The Reserve Bank of India, in an advisory document, proposed lifting the price caps on microcredit imposed after the 2010 microfinance crisis. The recommendation is part of a broader effort to ensure a level playing field for banks, non-banks and microfinance firms, each of which is engaged in microcredit, but has different rules.
The regulator proposes harmonization of regulations between NBFC and NBFC-MFI.
Each MFI’s board can create an interest rate model, taking into account the value of funds, margin and risk premium, and determine the interest rate charged on loans and advances. The advisory document states that it is necessary to establish “appropriate internal principles and procedures”, adding that this should be guided by the Code of Good Practice.
Freedom of pricing would be a departure from current regulations.

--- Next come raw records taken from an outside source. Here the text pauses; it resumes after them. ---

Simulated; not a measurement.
{"formula": "La2FeSnO6", "space_group": "R-3", "property": "altermagnetism and spin splitting", "method": {"name": "r²SCAN+U (U = 2.5 eV on Fe)", "program": "dft", "known_error": "Its classing of a given order agreed with a second analysis for all 137 antiferromagnets in our tests, so it is as sure as the calculated order and structure."}, "notes": ["The values leave out spin–orbit coupling.", "The remaining notes are on the crystal's structure and ground state.", "In our tests on oxides, the gap in r²SCAN with a U missed measured ones by 0.5 eV on average, and was about as often too wide as too narrow.", "r²SCAN+U can choose the wrong magnetic order, or give one to a crystal that really has none."], "caution": "The crystal's structure or ground state is in some doubt; see the notes after the results.", "structure": {"cell": {"a": 5.811, "c": 13.518}, "sites": [["La", "6c", 0, 0, 0.2489], ["Fe", "3a", 0, 0, 0], ["Sn", "3b", 0, 0, 0.5], ["O", "18f", 0.0113, 0.4146, 0.2514]], "relaxed_in": "r²SCAN+U (U = 2.5 eV on Fe)", "starting_structure": "a calculated one from the Alexandria database"}, "values": {"is_altermagnet": false, "largest_spin_moment_within_a_sphere_μB": 3.48}, "ground_state": {"method": "r²SCAN+U", "program": "dft", "energy_above_hull_meV_per_atom": 49, "magnetic_order": "antiferromagnetic"}, "notes_on_the_results": {"notes": ["In the calculated order, spins are opposed in 2/3 of the Fe–Fe pairs at 5.62 Å and in 2/3 at 5.81 Å. The real crystal's pattern can be another.", "It isn't an altermagnet, since a translation takes one spin's atoms to the other's, which makes the two spins' bands the same at every k-point. None of the orders that were searched is one.", "The remaining notes are on the crystal's structure and ground state.", "The lowest calculated mixture of competing phases rests on the fitted energy of Fe, with which that metal's compounds are usually off by 0.1 eV for each of its atoms, and seldom by over 0.3. Alloys and other metal-rich compounds of Fe are left out in r²SCAN+U, and one of them might lower the mixture."]}}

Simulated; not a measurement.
{"formula": "C4H14Br2N2", "space_group": "P2_1/c", "property": "spin–orbit splittings at the band edges", "method": {"name": "r²SCAN with spin–orbit coupling", "program": "dft", "known_error": "In our tests on 11 semiconductors with no atom heavier than tellurium, r²SCAN's split-off energies were typically 5% under the measured ones (in Carrier and Wei, arXiv:cond-mat/0403409), while its gaps are usually too narrow, and its spin splittings have had only one test against measurement (Sakano et al., arXiv:1205.3005)."}, "notes": ["The bands, and so the gap, were made self-consistent with spin–orbit coupling, with no atom moved.", "The crystal has an inversion, which with time reversal keeps every level twofold, so no band's spins are split.", "Coordinates of k are in the reciprocal axes of the conventional cell.", "The remaining notes are on the crystal's structure and ground state.", "In a crystal of molecules, the gap in r²SCAN+rVV10 was typically 35 to 45% narrower than by G₀W₀ in our tests."], "values": {"r²SCAN_gap_without_the_coupling_eV": 5.41, "r²SCAN_gap_with_the_coupling_eV": 5.35, "valence_top_at": "zone-boundary point k = (0.5, 0, 0)", "conduction_bottom_at": "Γ", "valence_spin_splitting_meV": 0, "valence_spin_splitting_coefficient_α_eV_Å": 0, "conduction_spin_splitting_meV": 0, "conduction_spin_splitting_coefficient_α_eV_Å": 0}, "structure": {"cell": {"a": 4.578, "b": 8.494, "c": 11.191, "beta": 93.37}, "sites": [["C", "4e", 0.0775, 0.2021, 0.0713], ["C", "4e", 0.0983, 0.5599, 0.4717], ["H", "4e", -0.0072, 0.5798, 0.8499], ["H", "4e", 0.1848, 0.2582, -0.0023], ["H", "4e", 0.2042, 0.5065, 0.3963], ["H", "4e", 0.2206, 0.7227, 0.8061], ["H", "4e", 0.2419, 0.1701, 0.1419], ["H", "4e", 0.2711, 0.5977, 0.5374], ["H", "4e", 0.268, 0.6384, 0.9424], ["N", "4e", 0.1152, 0.6772, 0.8778], ["Br", "4e", 0.3866, 0.603, 0.1598]], "relaxed_in": "r²SCAN+rVV10", "starting_structure": "a measured one from the Crystallography Open Database"}, "ground_state": {"method": "r²SCAN+rVV10", "program": "dft", "energy_above_hull_meV_per_atom": 60, "magnetic_order": "none"}, "notes_on_the_results": {"notes": ["Without the coupling, neither edge is a threefold level that lies clear of the other bands, so no split-off energy is given."]}, "run_times": {"this_property": ["r²SCAN single point (44 atoms, 24 k-points): 11 s on 4 vCPUs (AMD EPYC).", "r²SCAN single point (44 atoms, 96 k-points): 9 s on 16 vCPUs (AMD EPYC).", "r²SCAN single point with band energies, 3 runs (44 atoms, 24 k-points): from 4 s (bands at 19 k-points) to 8 s (bands at 63 k-points) on 16 vCPUs, summing to 18 s.", "r²SCAN+SOC single point with band energies (44 atoms, 24 k-points, with a search for the band edges over many further k-points): 18 s on 16 vCPUs (AMD EPYC).", "Together these used 13 vCPU-minutes."]}}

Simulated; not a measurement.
{"formula": "Rh4Al", "space_group": "I4/m", "property": "Bader charges", "method": {"name": "r²SCAN, with Bader's analysis of the density", "program": "our DFT code", "known_error": "In our tests on over 100 crystals, our DFT code's and VASP's mean charges of an element differed by 0.01 e in the median, and by about 0.3 e at most, in perchlorates, where our DFT code's match a calculation with all the electrons."}, "notes": ["A Bader charge is not an oxidation state: in a salt it's usually smaller, and in an alloy it also counts how the atoms share the space.", "Our own script averages the atoms' charges, and gives any maximum of the density on a bond between two like atoms of a non-metal or metalloid to those atoms.", "Electrons between the atoms, as in an electride, count as an atom's unless the density has a maximum there."], "values": {"mean_charges_e": {"Rh": -0.5, "Al": 1.99}, "mean_basin_volumes_Å3": {"Rh": 15.7, "Al": 5.6}}, "structure": {"cell": {"a": 5.982, "c": 3.825}, "sites": [["Rh", "8h", 0.1976, 0.3976, 0], ["Al", "2a", 0, 0, 0]], "relaxed_in": "r²SCAN", "starting_structure": "a calculated one from the Alexandria database"}, "ground_state": {"method": "r²SCAN", "program": "our DFT code", "energy_above_hull_meV_per_atom": 58, "magnetic_order": "none"}, "run_times": {"this_property": ["Our DFT code, r²SCAN single point with Bader charges (5 atoms, 1,296 k-points): 13 s on 4 vCPUs (AMD EPYC)."]}}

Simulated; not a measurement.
{"formula": "Ba2Pd4CuSb3", "space_group": "P-4m2", "property": "Bader charges", "method": {"name": "r²SCAN, with Bader's analysis of the density", "program": "our DFT code", "known_error": "In our tests on over 100 crystals, our DFT code's and VASP's mean charges of an element differed by 0.01 e in the median, and by about 0.3 e at most, in perchlorates, where our DFT code's match a calculation with all the electrons."}, "notes": ["Sites are numbered by element in the order of the structure's list, and are given only where an element's atoms differ by 0.05 e or more.", "A Bader charge is not an oxidation state: in a salt it's usually smaller, and in an alloy it also counts how the atoms share the space.", "Our own script averages the atoms' charges, and gives any maximum of the density on a bond between two like atoms of a non-metal or metalloid to those atoms.", "Electrons between the atoms, as in an electride, count as an atom's unless the density has a maximum there.", "The values leave out spin–orbit coupling."], "values": {"mean_charges_e": {"Ba": 1.29, "Pd": -0.6, "Cu": 0.04, "Sb": -0.08}, "charges_of_unlike_sites_e": {"Pd1": -0.5, "Pd2": -0.51, "Pd3": -0.69}, "mean_basin_volumes_Å3": {"Ba": 25.5, "Pd": 22.2, "Cu": 16.7, "Sb": 25.6}}, "structure": {"cell": {"a": 4.69, "c": 10.613}, "sites": [["Ba", "2g", 0, 0.5, 0.255], ["Pd", "1a", 0, 0, 0], ["Pd", "1b", 0.5, 0.5, 0], ["Pd", "2g", 0, 0.5, 0.6157], ["Cu", "1c", 0.5, 0.5, 0.5], ["Sb", "1d", 0, 0, 0.5], ["Sb", "2g", 0, 0.5, 0.8724]], "relaxed_in": "r²SCAN", "starting_structure": "a calculated one from the Alexandria database"}, "ground_state": {"method": "r²SCAN", "program": "our DFT code", "energy_above_hull_meV_per_atom": 26, "magnetic_order": "none"}, "run_times": {"this_property": ["Our DFT code, r²SCAN single point with Bader charges (10 atoms, 384 k-points): 56 s on 4 vCPUs (AMD EPYC)."]}}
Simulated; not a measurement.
{"formula": "C20H13ClS", "space_group": "P-1", "property": "band gap", "method": {"name": "HSE06, without phonons or spin–orbit coupling, but for the values that name the coupling", "program": "dft", "known_error": ""}, "notes": ["Coordinates of k are in the reciprocal axes of the conventional cell."], "values": {"band_gap_eV": 2.34, "gap_type": "indirect, but nearly direct", "valence_top_at": "zone-boundary point k = (0, 0.5, 0)", "conduction_bottom_at": "Γ", "least_direct_gap_eV": 2.36, "least_direct_gap_at": "Γ", "band_gap_with_spin_orbit_eV": 2.34}, "structure": {"cell": {"a": 5.432, "b": 11.051, "c": 13.113, "alpha": 106.38, "beta": 93.94, "gamma": 100.42}, "sites": [["C", "2i", 0.014, 0.1378, 0.1126], ["C", "2i", 0.0724, 0.376, 0.5809], ["C", "2i", 0.0522, 0.3691, 0.1759], ["C", "2i", 0.0832, 0.7536, 0.8843], ["C", "2i", 0.0868, 0.3284, 0.4739], ["C", "2i", 0.1026, 0.7742, 0.5929], ["C", "2i", 0.1299, 0.6767, 0.3709], ["C", "2i", 0.1505, 0.6322, 0.2607], ["C", "2i", 0.216, 0.2058, 0.8641], ["C", "2i", 0.25, 0.1519, 0.1681], ["C", "2i", 0.2361, 0.1608, 0.7573], ["C", "2i", 0.2867, 0.3808, 0.2326], ["C", "2i", 0.3042, 0.8258, 0.5505], ["C", "2i", 0.3244, 0.7801, 0.4392], ["C", "2i", 0.3554, 0.6867, 0.2163], ["C", "2i", 0.3864, 0.2728, 0.2285], ["C", "2i", 0.3825, 0.6443, 0.1056], ["C", "2i", 0.4098, 0.3036, 0.9332], ["C", "2i", 0.449, 0.212, 0.7136], ["C", "2i", 0.4699, 0.1684, 0.6046], ["H", "2i", 0.0954, 0.9568, 0.9319], ["H", "2i", 0.0879, 0.8107, 0.6777], ["H", "2i", 0.0507, 0.168, 0.8961], ["H", "2i", 0.0881, 0.0859, 0.7036], ["H", "2i", 0.2168, 0.4552, 0.6313], ["H", "2i", 0.2444, 0.3696, 0.4394], ["H", "2i", 0.2656, 0.7651, 0.9291], ["H", "2i", 0.2362, 0.5689, 0.0519], ["H", "2i", 0.3202, 0.0934, 0.552], ["H", "2i", 0.3939, 0.4749, 0.2794], ["H", "2i", 0.3911, 0.3388, 1.0178], ["H", "2i", 0.4529, 0.9028, 0.6013], ["H", "2i", 0.431, 0.7172, 0.7278], ["S", "2i", 0.0841, 0.4972, 0.8235], ["Cl", "2i", 0.38, 0.0175, 0.1622]], "relaxed_in": "r²SCAN+rVV10", "starting_structure": "a measured one from the Crystallography Open Database"}, "ground_state": {"method": "r²SCAN+rVV10", "program": "dft", "energy_above_hull_meV_per_atom": 169, "band_gap_eV": 1.79, "magnetic_order": "none"}, "notes_on_the_results": {"notes": ["Spin–orbit coupling doesn't change the gap in r²SCAN on this structure, and so is taken not to change HSE06's.", "The remaining notes are on the crystal's structure and ground state.", "Its volume ends 7% smaller than in the measured structure from which it began. The calculation leaves out thermal and zero-point expansion."]}, "run_times": {"this_property": ["HSE06 single point with band energies (70 atoms, 12 k-points, bands at 4 k-points): 50 s on 32 vCPUs (Intel Xeon).", "r²SCAN single point, 2 runs (70 atoms): 18 s (16 k-points) and 25 s (60 k-points) on 16 vCPUs (Intel Xeon).", "r²SCAN single point with band energies, 2 runs (70 atoms, 16 k-points): 26 s (bands at 16 k-points) and 75 s (bands at 86 k-points) on 16 vCPUs (Intel Xeon).", "r²SCAN+SOC single point with band energies (70 atoms, 16 k-points, with a search for the band edges over many further k-points): 25 s on 16 vCPUs (AMD EPYC).", "Together these used 72 vCPU-minutes.", "Of these, the runs added for a study of the band edges with spin–orbit coupling (methods run: r²SCAN, r²SCAN+SOC) used 45 vCPU-minutes.", "A calculation may also rest on runs that weren't added for it."]}}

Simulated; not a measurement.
{"series": "the reactions of one O vacancy (at O108, a vacancy of O) in a stack of amorphous HfO₂ on amorphous InGaZn₄O₇, by the reagent", "what_changes": "the reagent", "about": "These values are gathered from the members' own records, and the series may have further members that aren't given here. A pair of members is compared in the methods that have both. The methods disagree on it if two put it in opposite orders, each by more than any stated margin, and it's otherwise too close to tell if one is within that margin. Signs are counted likewise. A percentage is null where the mean size is within the margin. Agreement between methods doesn't show that they're right.", "quantities": [{"quantity": "the reaction energy, in eV", "methods_and_checks": ["Plane-wave PAW DFT, with waves that fade out about a cutoff of 510 eV and end at 561, the one k-point (¼, ¼, ¼) and 0.01 eV of Gaussian smearing. A learned potential proposed each route, and r²SCAN and HSE06 each relaxed its ends and its elastic band. The other hybrids are single points on HSE06's path, and the other functionals on r²SCAN's. Each member has its own lowest route, so the partner atoms can differ, as well as what the series changes. A route has a start and an end. Each is this route's own local minimum, with the reactants or the products side by side, and their lowest form can lie well under it. Against 10 measured activation energies of H₂'s reaction with dangling bonds and of the H's loss, with zero-point terms, HSE06 was 0.35 eV off on average (16% of their size). That missed our marks, but beat predicting no change between like cases. The others' mean misses were: HISS 0.36 eV (17%), r²SCAN 0.39 eV (18%). At the Si and Ge of a channel, its barriers counted from H₂ in the gas were on average 0.33 eV too low (21%), and its energies to free an H atom 0.48 eV too high (18%). Those are all in Si, SiGe, SiC or SiO₂, and no other material's, passivant's or step's energy was checked."], "members": [{"member": "H that leaves", "note": "The step is H in the O vacancy → the vacancy + H on a nearby anion, in a cell of charge +1. The hybrids' values are single points on r²SCAN's path. In r²SCAN another route's end, with the products placed otherwise, lies 0.21 eV under this one's, so the barrier from there is that much higher.", "HSE06": -0.44, "HISS": -0.35, "r²SCAN": -0.36}, {"member": "a proton that strips its H", "note": "The step is H in the O vacancy + H on a nearby anion → the vacancy + H₂, in a cell of charge +2. In r²SCAN another route's end, with the products placed otherwise, lies 0.09 eV under this one's, so the barrier from there is that much higher. The two paths differ in whether Hf179–H264 changes, so some of the functionals' spread may come from that.", "HSE06": 0.43, "HISS": 0.43, "r²SCAN": 0.34}], "agreement": {"margin": 0.05, "all methods": {"on_each_member's_sign": {"agree": 2, "disagree": 0}, "on_each_pair's_order": {"agree": 1, "disagree": 0}}, "HISS against HSE06": {"on_each_member's_sign": {"agree": 2, "disagree": 0}, "on_each_pair's_order": {"agree": 1, "disagree": 0}, "mean_difference": 0.045, "mean_absolute_difference_as_percent_of_the_mean_size": 10.3, "mean_absolute_difference_in_changes_between_members_as_percent_of_their_mean_size": 10.3}, "r²SCAN against HSE06": {"on_each_member's_sign": {"agree": 2, "disagree": 0}, "on_each_pair's_order": {"agree": 1, "disagree": 0}, "mean_difference": -0.005, "mean_absolute_difference_as_percent_of_the_mean_size": 19.5, "mean_absolute_difference_in_changes_between_members_as_percent_of_their_mean_size": 19.5}}}]}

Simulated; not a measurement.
{"formula": "C7H5N3OS", "space_group": "P2_1/c", "property": "spin–orbit splittings at the band edges", "method": {"name": "r²SCAN with spin–orbit coupling", "program": "dft", "known_error": "In our tests on 11 semiconductors with no atom heavier than tellurium, r²SCAN's split-off energies were typically 5% under the measured ones (in Carrier and Wei, arXiv:cond-mat/0403409), while its gaps are usually too narrow, and its spin splittings have had only one test against measurement (Sakano et al., arXiv:1205.3005)."}, "notes": ["The bands, and so the gap, were made self-consistent with spin–orbit coupling, with no atom moved.", "The crystal has an inversion, which with time reversal keeps every level twofold, so no band's spins are split.", "Coordinates of k are in the reciprocal axes of the conventional cell.", "The remaining notes are on the crystal's structure and ground state.", "In a crystal of molecules, the gap in r²SCAN+rVV10 was typically 35 to 45% narrower than by G₀W₀ in our tests."], "structure": {"cell": {"a": 4.982, "b": 18.016, "c": 8.401, "beta": 100.81}, "sites": [["C", "4e", 0.0157, 0.1592, 0.1159], ["C", "4e", 0.2021, 0.5782, 0.8587], ["C", "4e", 0.2899, 0.1602, 0.9412], ["C", "4e", 0.3566, 0.5273, 0.7906], ["C", "4e", 0.3791, 0.6764, 0.7381], ["C", "4e", 0.4602, 0.1291, 0.8368], ["C", "4e", 0.4719, 0.0529, 0.8096], ["H", "4e", 0.0255, 0.7224, 0.8972], ["H", "4e", 0.0636, 0.5604, 0.9368], ["H", "4e", 0.3394, 0.0314, 0.3141], ["H", "4e", 0.348, 0.0144, 0.8637], ["H", "4e", 0.3812, 0.736, 0.7189], ["O", "4e", 0.1587, 0.1139, 0.0299], ["N", "4e", 0.067, 0.2284, 0.0706], ["N", "4e", 0.2128, 0.6514, 0.8329], ["N", "4e", 0.2384, 0.2295, 0.9619], ["S", "4e", 0.1707, 0.6287, 0.255]], "relaxed_in": "r²SCAN+rVV10", "starting_structure": "a measured one from the Crystallography Open Database"}, "values": {"r²SCAN_gap_without_the_coupling_eV": 2.62, "r²SCAN_gap_with_the_coupling_eV": 2.62, "valence_top_at": "Γ", "conduction_bottom_at": "near k = (0.04, 0, 0.25)", "valence_spin_splitting_meV": 0, "valence_spin_splitting_coefficient_α_eV_Å": 0, "conduction_spin_splitting_meV": 0, "conduction_spin_splitting_coefficient_α_eV_Å": 0}, "ground_state": {"method": "r²SCAN+rVV10", "program": "dft", "energy_above_hull_meV_per_atom": 277, "magnetic_order": "none"}, "notes_on_the_results": {"notes": ["Without the coupling, neither edge is a threefold level that lies clear of the other bands, so no split-off energy is given.", "The remaining notes are on the crystal's structure and ground state.", "Its volume ends 6% smaller than in the measured structure from which it began. The calculation leaves out thermal and zero-point expansion."]}, "run_times": {"this_property": ["r²SCAN single point, 2 runs (68 atoms): 16 s (48 k-points) and 17 s (18 k-points) on 16 vCPUs (AMD EPYC).", "r²SCAN single point with band energies, 3 runs (68 atoms, 18 k-points): from 14 s (bands at 16 k-points) to 27 s (bands at 45 k-points) on 16 vCPUs (AMD EPYC), summing to 55 s.", "r²SCAN+SOC single point with band energies (68 atoms, 18 k-points, with a search for the band edges over many further k-points): 36 s on 16 vCPUs (AMD EPYC).", "Together these used 33 vCPU-minutes."]}}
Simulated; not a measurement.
{"formula": "Zn2AlO2N", "space_group": "Cmc2_1", "property": "surface energy and band edges", "of": {"face": "(3 1 0)", "termination": "ZnO, with ZnAlON at 1.77 Å beneath it as cut"}, "method": {"name": "r²SCAN on a slab, with HSE06 for the band edges that are marked so", "program": "dft", "known_error": "In our tests on ten faces, ionisation energies were on average 0.4 eV off in HSE06 and 0.8 in r²SCAN, and up to 1.1 and 1.7 too low (MgO), and seven faces' affinities 0.3 and 0.4 eV off on average, and up to 0.9 and 1.2; the surface energy is untested."}, "notes": ["The cut isn't flat, but goes round some atoms.", "The cut breaks 20.3 Zn–O (2.01 to 2.02 Å) bonds per nm², for the two new faces together.", "The slab is bare and stoichiometric. A learned potential (PET-OMat) chose its cut and starting positions, from which r²SCAN relaxed it, with its middle held. A reconstruction may have been missed.", "The remaining notes are on the crystal's structure and ground state.", "The gap of an oxide of Zn, Cd, In or tetravalent Sn in r²SCAN is often half the real one."], "values": {"surface_energy_J_per_m2": 1.62, "ionisation_energy_eV": 6.36, "electron_affinity_eV": 4.06, "ionisation_energy_hse06_eV": 6.92, "electron_affinity_hse06_eV": 3.61, "gap_at_face_eV": 2.3, "tensile_surface_stress_averaged_over_directions_N_per_m": -0.9, "outer_atoms_move_out_from_slab_middle_A": {"O": 0.08, "Zn": -0.23}}, "structure": {"cell": {"a": 9.463, "b": 5.531, "c": 5.169}, "sites": [["Zn", "8b", 0.1594, 0.1751, 0], ["Al", "4a", 0, 0.3406, 0.4963], ["O", "8b", 0.1551, 0.1761, 0.6045], ["N", "4a", 0, 0.3548, 0.1405]], "relaxed_in": "r²SCAN", "starting_structure": "a calculated one from the Alexandria database", "slab": {"atoms": 72, "thickness_A": 16.4, "surface_cell": {"a": 5.17, "b": 9.55, "gamma": 90.0}}}, "ground_state": {"method": "r²SCAN", "program": "dft", "energy_above_hull_meV_per_atom": 10, "magnetic_order": "none"}, "run_times": {"this_property": ["The learned potential PET-OMat, first guess at the structure, which DFT may not use (12 atoms): 18 s on 4 vCPUs (AMD EPYC).", "The learned potential PET-OMat, screening and relaxations of candidate slabs, 3 runs (at most 128 atoms): from 1.7 min (1 face) to 5.0 min (12 faces) on 16 vCPUs (AMD EPYC), summing to 8.6 min.", "r²SCAN relaxation in a fixed cell (36 atoms, 12 k-points, cell with vacuum, 3 steps): 14 s on 16 vCPUs (Intel Xeon).", "r²SCAN single point (36 atoms, 16 k-points, cell with vacuum): 9 s on 16 vCPUs (AMD EPYC).", "r²SCAN single point (12 atoms, 96 k-points): 10 s on 4 vCPUs (AMD EPYC).", "r²SCAN relaxation in a fixed cell, 5 runs (cell with vacuum): from 35 s (60 atoms, 12 k-points, 3 steps) to 48 s (72 atoms, 8 k-points, 4 steps) on 16 vCPUs (Intel Xeon), summing to 3.5 min.", "r²SCAN single point, 4 runs (cell with vacuum): from 15 s (60 atoms, 16 k-points) to 37 s (72 atoms, 12 k-points) on 16 vCPUs, summing to 1.8 min.", "r²SCAN single point, 6 runs: from 12 s (12 atoms, 108 k-points) to 62 s (48 atoms, 12 k-points, cell with vacuum) on 4 vCPUs (Intel Xeon), summing to 3.4 min.", "r²SCAN single point with band energies, 3 runs (cell with vacuum): from 90 s (72 atoms, 12 k-points, bands at 18 k-points) to 1.8 min (60 atoms, 16 k-points, bands at 28 k-points) on 16 vCPUs (Intel Xeon), summing to 4.8 min.", "r²SCAN single point with band energies, 2 runs (12 atoms, bands at 1 k-point): 10 s (64 k-points) and 12 s (105 k-points) on 4 vCPUs (Intel Xeon).", "HSE06 single point with band energies (12 atoms, 105 k-points, bands at 4 k-points): 28 s on 16 vCPUs (AMD EPYC).", "HSE06 single point, 3 runs (cell with vacuum): from 74 s (36 atoms, 9 k-points) to 2.7 min (48 atoms, 6 k-points) on 16 vCPUs (Intel Xeon), summing to 5.4 min.", "Together these used 6.9 vCPU-hours.", "These runs were for 3 cuts of its faces together."]}}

Currently, there is a 10% margin limit on top of the cost of funds for MFIs with outstanding loans of Rs 100 million or more. Otherwise, the margin limit is 12%. It is also possible to use a separate formula that uses the average base rate of the five largest public sector banks, but there is a limitation.
These price caps were introduced in 2014 by the regulator following recommendations from a committee led by YH Malegam. The committee found that high prices, questionable recovery practices, and over-lending to unworthy clients led to the 2010 microfinance crisis.
To protect vulnerable borrowers, the regulator is basically offering better disclosures.
“Interest rates and risk grading approach should also be available on company websites or published in appropriate newspapers (for borrowers),” RBI said in a statement.
Borrowers should be provided with clear information on the interest rate mechanism in loan agreements in their own language, and lenders should disclose any penalty interest charged for late repayment.